P value and confidence interval for two sample test of proportions disagree I'm using R to calculate the two-sample test for equality of proportions, where the two proportions are 350/400 and 25/25.  So:
> prop.test(c(350,25),c(400,25))                                                                                                                                                           

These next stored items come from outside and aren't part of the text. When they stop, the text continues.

O -5.43 -5.137 1.17
F -5.669 -10.073 2.021
O -9.063 -12.089 2.395
O -7.304 -7.342 2.352
Hf -1.808 -6.517 2.497
Hf -0.055 -1.75 2.511
Hf -7.182 -11.341 2.64
Hf -3.743 -11.218 2.566
O -3.629 -7.363 2.632
Hf -5.463 -6.561 2.568
O -1.886 -2.545 2.651
O -5.434 -12.349 2.788
O -9.066 -5.099 3.921
O -1.796 -5.1 3.892
O -7.396 -9.904 4.006
O -3.62 -9.884 3.999
O -5.489 -5.203 4
O -9.052 -7.672 4.404
O -1.776 -7.669 4.431
O -7.34 -12.451 4.472
O -5.51 -7.73 4.485
Al -1.818 -3.392 4.545
O -3.627 -2.918 4.549
Al -3.625 -8.187 4.597
Al -5.438 -3.478 4.583
Al -7.306 -8.24 4.705
Al -0.025 -8.21 4.666
Al -9.074 -6.022 5.516
Al -1.81 -6.004 5.499
Al -7.312 -10.807 5.615
Al -3.633 -10.826 5.639
Al -5.473 -6.08 5.641
O -5.52 -11.304 5.746
O -3.602 -6.557 5.719
O -1.742 -1.78 5.737
O -7.321 -6.573 5.788
O -0.032 -6.561 5.808
O -1.768 -4.35 6.205
O -7.326 -9.137 6.326
O -3.605 -9.106 6.258
O -0.007 -9.126 6.276
O -5.488 -4.366 6.254
O -3.631 -2.139 7.475
O -5.454 -6.873 7.55
Hf -5.442 -2.956 7.629
Hf -1.811 -2.956 7.61
Hf -7.267 -7.703 7.7
Hf -3.636 -7.713 7.652
Hf -0.015 -7.719 7.687
O -7.274 -11.627 7.756
O -9.082 -6.883 7.832
O -1.82 -6.891 7.809
O -3.681 -9.114 9.044
O -5.43 -4.367 9.049
O -1.881 -4.361 9.014
O -9.072 -13.846 9.087
O -7.197 -9.091 9.121
O -5.397 -11.286 9.531
O -1.886 -1.805 9.517
O -9.057 -11.277 9.612
Al -7.238 -10.833 9.623
O -3.675 -6.551 9.559
O -7.241 -6.534 9.604
Al -1.838 -6.057 9.674
Al -0.04 -1.283 9.679
Al -3.616 -10.757 9.788
Al -5.435 -6.039 9.773

One interstitial F atom (Al20FHf10O50, charge +2, atomic moments summing to 0.9 μB), loosely relaxed in r2SCAN:
81
Lattice="0 -9.5151 0 0 0 10.2164 -9.086 -4.7576 0" pbc="T T T"
Al -9.054 -12.941 0.408
Al -1.8 -3.253 0.372
Al -7.208 -8.054 0.504
Al -3.59 -8.14 0.539
Al -5.398 -3.385 0.548
O -7.291 -12.307 0.629
O -9.084 -7.632 0.553
O -5.38 -7.646 0.62
O -1.734 -7.53 0.646
O -3.572 -2.886 0.646
O -9.082 -5.094 1.096
O -3.545 -9.839 1.203
O -5.403 -5.084 1.205
F -7.085 -9.793 1.258
O -1.801 -4.898 1.34
O -0.529 -5.135 1.745
O -7.234 -7.349 2.339
O -5.412 -12.106 2.419
O -3.61 -7.38 2.504
Hf -9.045 -6.504 2.497
Hf -7.237 -11.387 2.634
Hf -3.589 -11.267 2.59
Hf -5.42 -6.514 2.578
O -1.773 -2.582 2.602
O -9.015 -12.289 2.739
Hf -1.747 -6.689 2.681
O -8.994 -5.167 3.929
O -7.228 -9.913 3.951
O -3.63 -9.91 4.005
O -5.43 -5.157 4.012
O -1.823 -5.182 3.966
O -9.009 -7.733 4.411
O -7.164 -12.478 4.458
O -1.809 -7.753 4.48
O -5.46 -7.717 4.467
O -3.605 -2.957 4.482
Al -9.019 -13 4.575
Al -1.759 -3.46 4.584
Al -7.247 -8.254 4.701
Al -3.646 -8.241 4.672
Al -5.379 -3.501 4.719
Al -9.027 -6.07 5.527
Al -3.594 -10.85 5.647
Al -7.211 -10.824 5.592
Al -5.439 -6.091 5.65
Al -1.796 -6.067 5.611
O -9.034 -11.358 5.714
O -3.602 -6.595 5.744
O -1.726 -1.837 5.728
O -5.431 -11.345 5.772
O -7.266 -6.608 5.788
O -9.023 -13.909 6.22
O -7.254 -9.167 6.315
O -3.611 -9.155 6.301
O -5.418 -4.405 6.328
O -1.734 -4.386 6.261
O -3.578 -2.143 7.533
Hf -9.036 -12.505 7.582
O -5.426 -6.904 7.589
Hf -1.77 -2.964 7.625
O -7.217 -11.643 7.725
Hf -7.238 -7.733 7.704
Hf -3.628 -7.746 7.662
O -1.783 -6.88 7.662
Hf -5.375 -2.979 7.686
O -9.046 -6.891 7.79
O -9.05 -13.844 9.017
O -3.587 -9.07 9.113
O -1.805 -4.356 9.124
O -5.407 -4.316 9.126
O -7.23 -9.105 9.183
Al -1.786 -6.122 9.432
O -9.059 -11.258 9.486
Al -7.224 -10.861 9.522
O -1.829 -1.732 9.512
O -5.39 -11.271 9.577
O -7.193 -6.508 9.572
O -3.589 -6.503 9.551
Al -9.045 -6.025 9.646
Al -3.607 -10.728 9.794
Al -5.393 -5.991 9.788

One interstitial Fe atom (Al20FeHf10O50, charge +2, atomic moments summing to 3.9 μB), loosely relaxed in r2SCAN:
81
Lattice="0 -9.5151 0 0 0 10.2164 -9.086 -4.7576 0" pbc="T T T"
Al -7.295 -8.225 0.38
Al -0.047 -8.225 0.402
Al -3.628 -8.162 0.521
Al -5.464 -3.422 0.48
Al -1.785 -3.43 0.515
O -7.34 -12.441 0.614
O -9.037 -7.701 0.648
O -3.621 -2.922 0.619
O -1.812 -7.701 0.661
O -5.516 -7.809 0.772
O -9.059 -5.122 1.141
O -5.503 -5.135 1.07
O -7.151 -9.883 1.192
O -1.804 -5.122 1.192
O -3.829 -9.87 1.254
O -5.463 -12.257 2.426
O -3.675 -7.317 2.418
Hf -7.299 -11.438 2.508
Fe -5.467 -9.153 2.536
O -1.795 -2.637 2.481
Hf -3.629 -1.921 2.538
Hf -1.844 -6.521 2.592
Hf -5.465 -6.386 2.556
Hf -0.004 -1.754 2.557
O -0.044 -7.384 2.697
O -7.259 -7.315 2.707
O -7.089 -9.875 3.822
O -3.789 -9.89 3.886
O -5.429 -5.124 4.037
O -1.875 -5.141 4.002
O -0.031 -0.38 3.96
O -5.414 -7.841 4.284
O -7.229 -12.436 4.439
O -3.659 -2.928 4.446
O -1.883 -7.709 4.496
O -0.033 -2.947 4.49
Al -7.291 -8.152 4.57
Al -0.026 -8.191 4.588
Al -3.644 -8.216 4.7
Al -1.823 -3.469 4.683
Al -5.456 -3.45 4.696
Al -7.254 -10.791 5.517
Al -3.658 -10.811 5.581
Al -1.851 -6.07 5.65
Al -0.021 -1.296 5.61
O -9.061 -11.308 5.691
O -7.211 -6.58 5.704
Al -5.454 -5.979 5.7
O -1.866 -1.801 5.735
O -5.457 -11.306 5.769
O -3.72 -6.594 5.758
O -9.057 -13.869 6.235
O -7.277 -9.122 6.173
O -3.656 -9.151 6.277
O -1.872 -4.37 6.304
O -5.462 -4.314 6.321
O -1.843 -6.899 7.536
Hf -7.28 -7.748 7.606
Hf -0.007 -7.715 7.624
O -9.083 -6.89 7.571
O -7.293 -11.605 7.748
Hf -3.641 -7.749 7.69
O -5.461 -6.864 7.689
Hf -1.831 -2.958 7.692
Hf -5.459 -2.884 7.694
O -3.629 -2.077 7.747
O -7.315 -9.148 9.023
O -0.016 -9.134 9.016
O -5.459 -4.312 9.044
O -3.605 -9.114 9.131
O -1.821 -4.355 9.093
O -7.254 -6.586 9.538
O -5.47 -11.3 9.608
O -3.667 -6.571 9.602
O -0.054 -6.556 9.563
Al -5.473 -5.992 9.624
O -1.787 -1.789 9.615
Al -7.297 -10.839 9.665
Al -3.644 -10.82 9.715
Al -9.069 -6.04 9.736
Al -1.831 -6.02 9.792

One interstitial Fe atom (Al20FeHf10O50, charge +4, atomic moments summing to 2 μB), loosely relaxed in r2SCAN:
81
Lattice="0 -9.5151 0 0 0 10.2164 -9.086 -4.7576 0" pbc="T T T"
Al -3.639 -8.234 0.482
Al -1.794 -3.462 0.517
O -7.264 -12.58 0.598
Al -7.256 -8.273 0.602
Al -0.134 -8.065 0.611
O -9.055 -7.665 0.602
O -5.447 -7.662 0.609
O -1.87 -7.742 0.633
Al -5.308 -3.304 0.607
O -3.576 -2.984 0.616
O -7.263 -9.994 1.102
O -3.66 -9.911 1.125
O -1.792 -5.153 1.142
O -8.808 -5.104 1.083
O -5.716 -5.102 1.084
O -9.082 -12.114 2.387
O -5.441 -12.111 2.385
Hf -3.603 -11.264 2.539
O -7.26 -7.46 2.476
O -3.644 -7.352 2.543
O -1.789 -2.592 2.457
Hf -7.265 -11.275 2.589
Hf -9.06 -6.576 2.569
Hf -5.463 -6.572 2.573
Hf -1.824 -6.506 2.561
O -3.624 -9.876 3.932
O -5.442 -5.116 3.917
O 0.001 -0.359 3.913
O -7.26 -9.892 3.955
O -1.803 -5.119 3.953
O -9.074 -7.679 4.428
O -5.467 -7.677 4.433
O -3.642 -2.92 4.446
O -7.257 -12.452 4.452
O -1.781 -7.677 4.461
Al -7.266 -8.21 4.616
Al -3.618 -8.2 4.605
Al -1.821 -3.457 4.647
Al -9.079 -12.983 4.665
Al -5.437 -3.468 4.668
Al -3.616 -10.797 5.549
Al -5.444 -6.035 5.544
Al 0 -1.274 5.54
Al -7.26 -10.802 5.582
Al -1.816 -6.05 5.574
O -3.645 -6.576 5.74
O -9.06 -11.337 5.781
O -5.451 -11.335 5.778
O -7.269 -6.561 5.757
O -1.797 -1.821 5.754
O -7.265 -9.123 6.247
O -3.628 -9.134 6.236
O -9.085 -13.898 6.292
O -5.437 -4.384 6.294
O -1.814 -4.382 6.263
Hf -9.062 -12.441 7.637
Hf -3.607 -7.753 7.633
Hf -7.262 -7.742 7.614
Hf -5.459 -2.925 7.637
O -7.261 -11.559 7.739
O -1.792 -6.907 7.71
Hf -1.833 -2.996 7.659
O -9.083 -6.905 7.816
O -5.439 -6.903 7.808
O -3.646 -2.152 7.751
O -3.651 -9.112 9.048
O -8.809 -13.913 9.124
O -7.255 -9.023 9.102
O -5.708 -4.397 9.127
O -1.777 -4.349 9.071
O -9.073 -11.355 9.604
O -5.464 -11.352 9.602
Al -7.265 -10.747 9.603
O -3.574 -6.525 9.576
O -7.255 -6.436 9.604
Al -5.307 -6.196 9.591
O -1.856 -1.762 9.588
Al -0.124 -1.441 9.594
Al -3.64 -10.802 9.682
Al -1.8 -6.033 9.699
Fe -7.261 -4.751 10.212

One interstitial Fe atom (Al20FeHf10O50, atomic moments summing to 2.1 μB), loosely relaxed in r2SCAN:
81
Lattice="0 -9.5151 0 0 0 10.2164 -9.086 -4.7576 0" pbc="T T T"
Al -7.291 -8.256 0.405
Al -0.011 -8.212 0.427
Al -3.621 -8.216 0.518
Al -5.457 -3.522 0.488
Al -1.796 -3.444 0.468
O -7.315 -12.474 0.568
O -5.492 -7.746 0.596
O -1.786 -7.691 0.649
O -3.597 -2.959 0.571
O -9.068 -7.692 0.674
O -7.294 -9.921 1.099
O -3.625 -9.921 1.134
O -5.488 -5.239 1.085
O -9.082 -5.117 1.152
O -1.788 -5.119 1.155
O -5.457 -2.983 2.305
Hf -7.134 -11.371 2.475
Hf -3.777 -11.379 2.487
O -3.616 -7.364 2.46
Hf -5.454 -6.556 2.535
Hf -1.784 -6.518 2.563
O -1.845 -2.602 2.628
Hf -0.041 -1.755 2.574
O -9.061 -12.101 2.685
O -7.293 -7.342 2.71
Fe -5.446 -9.564 3.37
O -7.302 -9.839 3.911
O -3.595 -9.835 3.94
O -5.423 -5.187 3.973
O -1.859 -5.12 3.958
O -0.005 -0.357 3.957
O -7.184 -12.424 4.457
O -5.409 -7.751 4.488
O -1.81 -7.665 4.49
O -3.717 -2.908 4.453
O -0.056 -2.91 4.508
Al -9.05 -12.915 4.55
Al -7.361 -8.125 4.612
Al -1.87 -3.41 4.569
Al -3.55 -8.163 4.713
Al -5.451 -3.507 4.651
Al -7.258 -10.793 5.577
Al -3.651 -10.797 5.594
Al -5.442 -6.051 5.618
Al -1.807 -6.028 5.614
Al -0.032 -1.276 5.614
O -9.051 -11.29 5.71
O -7.246 -6.546 5.716
O -1.878 -1.777 5.725
O -5.449 -11.265 5.827
O -3.645 -6.553 5.762
O -9.06 -13.847 6.222
O -7.284 -9.103 6.218
O -1.865 -4.335 6.238
O -3.614 -9.121 6.286
O -5.449 -4.363 6.281
O -0.009 -2.116 7.505
Hf -7.29 -7.716 7.623
Hf -0.003 -7.718 7.628
O -1.814 -6.871 7.557
Hf -1.815 -2.961 7.644
O -7.276 -11.642 7.687
Hf -3.619 -7.717 7.689
O -5.453 -6.894 7.678
Hf -5.45 -2.947 7.687
O -3.625 -2.122 7.724
O -7.316 -9.145 8.998
O -0.02 -9.135 9.025
O -5.456 -4.392 9.046
O -1.785 -4.367 9.046
O -3.596 -9.123 9.069
O -7.309 -6.585 9.525
O -0.032 -6.563 9.534
O -5.457 -11.33 9.575
O -3.614 -6.574 9.578
O -1.766 -1.807 9.562
Al -7.286 -10.84 9.675
Al -3.622 -10.829 9.698
Al -5.467 -6.099 9.677
Al -9.082 -6.032 9.765
Al -1.808 -6.034 9.759

One interstitial Fe atom (Al20FeHf10O50, charge -2), loosely relaxed in r2SCAN:
81
Lattice="0 -9.5151 0 0 0 10.2164 -9.086 -4.7576 0" pbc="T T T"
Al -3.721 -8.138 0.516
Al -0.11 -8.1 0.5
O -1.907 -7.626 0.522
Al -1.731 -3.382 0.516
Al -5.339 -3.342 0.501
O -3.542 -2.867 0.523
O -7.268 -12.548 0.573
O -8.988 -7.657 0.608
O -5.551 -7.658 0.605
Al -7.269 -8.301 0.657
O -3.603 -9.853 1.091
O -1.846 -5.097 1.09
O -7.268 -10.017 1.188
O -5.297 -5.033 1.172
O -0.155 -0.276 1.171
Fe -7.268 -4.988 1.417
O -5.363 -12.072 2.313
O -0.087 -7.315 2.313
O -3.7 -7.346 2.413
O -1.755 -2.593 2.425
Hf -3.543 -11.259 2.475
Hf -1.909 -6.504 2.472
Hf -7.268 -11.506 2.565
Hf -8.822 -6.476 2.594
Hf -5.713 -6.477 2.595
O -7.268 -7.83 2.768
O -3.635 -9.866 3.895
O -1.818 -5.109 3.89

        2-sample test for equality of proportions with continuity correction

data:  c(350, 25) out of c(400, 25) 
X-squared = 2.4399, df = 1, p-value = 0.1183
alternative hypothesis: two.sided 
95 percent confidence interval:
 -0.17865986 -0.07134014 
sample estimates:
prop 1 prop 2 
 0.875  1.000 

Warning message:
In prop.test(c(350, 25), c(400, 25), correct = FALSE) :
  Chi-squared approximation may be incorrect

What I can't reconcile on my own is that the p-value is greater than 0.05, and yet the 95% confidence interval for the difference does not include 0.  I thought there was an 'if and only if' relationship between the two (The p-value < alpha iff the (1-alpha) confidence interval of the difference does not include 0). 
What am I not seeing?  My only guess is there's something fundamental that I'm misunderstanding, or that it has something to do with that warning message about chi-squared approximation.  
 A: I presume they result from two somewhat different approximations in this instance.
For the ordinary chi-square test, the interval that corresponds to the chi-square is the
Wilson score interval
$$\frac{1}{1 + \frac{1}{n} z_{1 - \frac{1}{2}\alpha}^2}  \left[    \hat p + \frac{1}{2n} z_{1 - \frac{1}{2}\alpha}^2 \pm    z_{1 - \frac{1}{2}\alpha} \sqrt{      \frac{1}{n}\hat p \left(1 - \hat p\right) +      \frac{1}{4n^2}z_{1 - \frac{1}{2}\alpha}^2    }    \right]$$
Looking into the code (just type prop.test to see the code for it), it looks like you get the Wilson score interval by default, but with a continuity correction applied to $p$. 
[Note that one of the references in the help (?prop.test) discusses eleven different confidence intervals for the difference in proportions; at most one will always exactly correspond to any given form of the hypothesis test.]
While the without-continuity-correction Wilson score interval will correspond to the without-continuity-correction chi-square, my guess is that  the continuity-corrected version of both that is being used no longer correspond exactly.
I guess the way to get an interval that should correspond would be to write the interval corresponding to the continuity-corrected chi-squared in similar fashion to the way the Wilson score interval is derived (see the above Wikipedia link) and solve that for the endpoints.